1. We want to show that there must exist a way to divide the necklace with two cuts and

divvy up the pieces so that these two numbers are the same as what they would be for thief

2; or, said differently, where swapping all the pieces wouldn’t change these two numbers

for Thief 1. Because of this back and forth between necklace

allocations and points on the sphere, and because pairs of numbers correspond with points

on the xy plane, this is, in effect, a map from the sphere onto the plane. So the Borsuk-Ulam

theorem guarantees that some antipodal pair of points on the sphere land on each other

in the plane, which means there must be some necklace division using two cuts that gives

a fair division between thieves. That, my friends, is what beautiful math feels

like. If you’re anything like me, you’re just

basking in the glow of what a clever proof that is, and it might be easy to forget that

we actually want to solve the more general stolen necklace problem, with more than just

two jewel types.

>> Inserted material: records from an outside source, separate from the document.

First-principles data

MGGAC predicts that a (11-20) surface slab of AuIn₂Ni (t ≈ 8 Å, outermost In atoms replaced with Al) has an electronic DOS in a window of about ±0.2 eV centered on the Fermi energy of 0.452 states/eV per atom.
r2SCAN+D3(BJ)-ATM predicts that CrB-type YSi (space group Cmcm) has an electronic DOS in a window of about ±0.2 eV centered on the Fermi energy of 0.476 states/eV per atom and an average band velocity magnitude at E_F of 4.648 10⁵ m/s.
r2SCAN+D3(BJ) predicts that an atomically thin sheet of orthorhombic F₃OOs (space group Cmcm, No. 63) (2-layer) (remark: doubtful) has an electronic DOS in a window of about ±0.2 eV centered on the Fermi energy of 0.143 states/eV per atom.
HSE06 hybrid DFT gives the (001) surface of NbMoSi (space group Pnma) (12.0 Å film) an electronic DOS in a window of about ±0.2 eV centered on the Fermi energy of 0.580 states/eV per atom.
r2SCAN-L predicts that an atomically thin sheet of monoclinic NiPd₃Se₈ (space group C2/m, No. 12) (2-layer) has an electronic DOS in a window of about ±0.2 eV centered on the Fermi energy of 0.440 states/eV per atom.
LDA (VWN) gives the tetragonal HfMoPdTi (1 1 0) surface (space group P4mm, No. 99) (9.1 Å thick film) an electronic DOS in a window of about ±0.2 eV centered on the Fermi energy of 1.062 states/eV per atom.
r2SCAN meta-GGA gives tetragonal Co₂PdSc₃ (space group P4/mmm, No. 123) an electronic DOS in a window of about ±0.2 eV centered on the Fermi energy of 0.350 states/eV per atom, a spin polarisation in the vicinity of the Fermi level of 50.62 % and a maximum atom-resolved spin moment of 1.256 μB.
HSE06 hybrid DFT predicts that the hexagonal Ga₃Nb₂Pt (10-10) surface (space group P6₃/mmc, No. 194) (4.5 Å thick film) has an electronic DOS in a window of about ±0.2 eV centered on the Fermi energy of 0.748 states/eV per atom.
DFT (PBEsol) gives the (111) surface of Rh3Sn (space group Pm-3m) (11.3 Å film) an electronic DOS in a window of about ±0.2 eV centered on the Fermi energy of 1.128 states/eV per atom.
r2SCAN meta-GGA predicts that the monoclinic GeNiV (0 1 0) surface (space group P2₁/m, No. 11) (4.0 Å thick film) has an electronic DOS in a window of about ±0.2 eV centered on the Fermi energy of 0.746 states/eV per atom.
HISS predicts that the tetragonal CrTa₈ (1 1 0) surface (space group I4/mmm, No. 139) (20.6 Å thick film) has an electronic DOS in a window of about ±0.2 eV centered on the Fermi energy of 0.902 states/eV per atom.
SCAN+rVV10 predicts that tetragonal Hf₅InRu₄ (space group P4/mmm, No. 123) has an electronic DOS in a window of about ±0.2 eV centered on the Fermi energy of 0.394 states/eV per atom.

Luckily, we’ve now done 95% of the work, generalizing is very brief. The main thing to mention is that there’s

a more general version of the Borsuk-Ulam theorem, one which applies to higher-dimensional

spheres. As an example, Borsuk-Ulam also applies to

mapping hyperspheres in 4d space into 3d space. What I mean by hypersphere is the set of all

possible lists of 4-coordinates where the sum of their squares equals 1; those are points

in 4d space a distance 1 from the origin. Borsuk-Ulam says that if you try to map that

set, all those special quadruplets, into 3-dimensional space, continuously associating each one some

triplet of numbers, there must be some antipodal collision. An input (x1, x2, x3, x4) where

flipping all the signs won’t change the output. I’ll leave it to you to pause and ponder

to think about how this can apply to the 3-jewel case, and about what the general statement

of Borsuk-Ulam might be and how it applies to the general necklace problem. And maybe,

just maybe, this gives you an inkling for why mathematicians care about higher dimensions

spheres, regardless of whether or not they exist in physical reality. It’s not about

the spheres, per se, but about what problems in math they can encode.